House Passes Law Making Lynching a Federal Hate Crime
After 120 years and nearly 200 failed efforts, the U.S. House of Representatives finally passed a bill Wednesday making lynching a federal hate crime.
The vote was 210 to 4. The Senate unanimously passed similar legislation last year. It now goes to President Donald Trump for his signature.
A number of House members took to the floor before the vote to point out how long overdue the law is, but saying it is never too late to do the right thing.
White mobs used lynching to terrorize African-Americans from the 1800s to well into the 20th century. In some towns, whites would treat lynchings as a family outing and social gathering. People young and old would sometimes pose next to the victim hanging from a tree.

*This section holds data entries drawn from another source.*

# Learned estimates of DFT results for materials that may not exist

Task: estimate the ML-r2SCAN, quasi-harmonic to first order result for Pt2IrCa3O9 [P2_12_12_1].
Answer: αV/3 at room temperature (r2SCAN) 6.9 ppm/°C

Task: estimate the ML-r2SCAN+U result for Mn4Ca5O9 [Cm].
Answer: orientation-averaged linear expansion coefficient α(300 K) 12.5 ppm/°C

Q: What does ML-r2SCAN, quasi-harmonic to first order give for Al2MgSi2O8 [Pm-3m]?
A: The αV/3 at room temperature (r2SCAN) is 1.8 ppm/°C.

Task: estimate the ML-r2SCAN, quasi-harmonic to first order result for Po3Pd [Pm-3n].
Answer: αV/3 at room temperature (r2SCAN) 14.1 ppm/°C

Task: estimate the ML-r2SCAN+rVV10, quasi-harmonic to first order result for Au4Mg3Ca3 [P3].
Answer: αV/3 at room temperature (r2SCAN) 15.7 ppm/°C

Q: What does ML-r2SCAN+rVV10, quasi-harmonic to first order give for Cu5In2SiS4 [P1]?
A: The αV/3 at room temperature (r2SCAN) is 14.9 ppm/°C.

Task: estimate the ML-r2SCAN, quasi-harmonic to first order result for In2SiNiGe2 [Cmc21].
Answer: αV/3 at room temperature (r2SCAN) 15.9 ppm/°C

Q: What does ML-r²SCAN give for VCr5Ir6 [Immm]?
A: The orientation-averaged linear expansion coefficient α(300 K) is 8.3 ppm/°C.

Q: What does ML-r2SCAN, quasi-harmonic to first order give for ReNaSiO6 [R-3]?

The anti-lynching law was named for Emmett Till, the 14-year-old African American from Chicago who was kidnapped, tortured and murdered in 1955 by two white men who accused him of whistling at a white woman in a Mississippi grocery store.
Till’s coffin was left open at his funeral because his mother said she wanted the world to see what racism looks like.
A number of black newspapers and magazines printed pictures of Till’s horribly distorted and mutilated corpse, sickening nearly everyone who saw it and adding fuel to the civil rights movement.
An all-white jury acquitted the two suspects of the murder. Both later confessed before they died.
The first anti-lynching bill was brought before Congress in 1901. Nearly 200 other bills that would make it a federal crime failed to pass.
Four lawmakers — three Republicans and one independent — voted against the bill Wednesday.
They include Texas Republican Louis Gohmert who said he believes such a crime should be prosecuted by the states, including Texas where Gohmert said, lynching someone would mean the death penalty.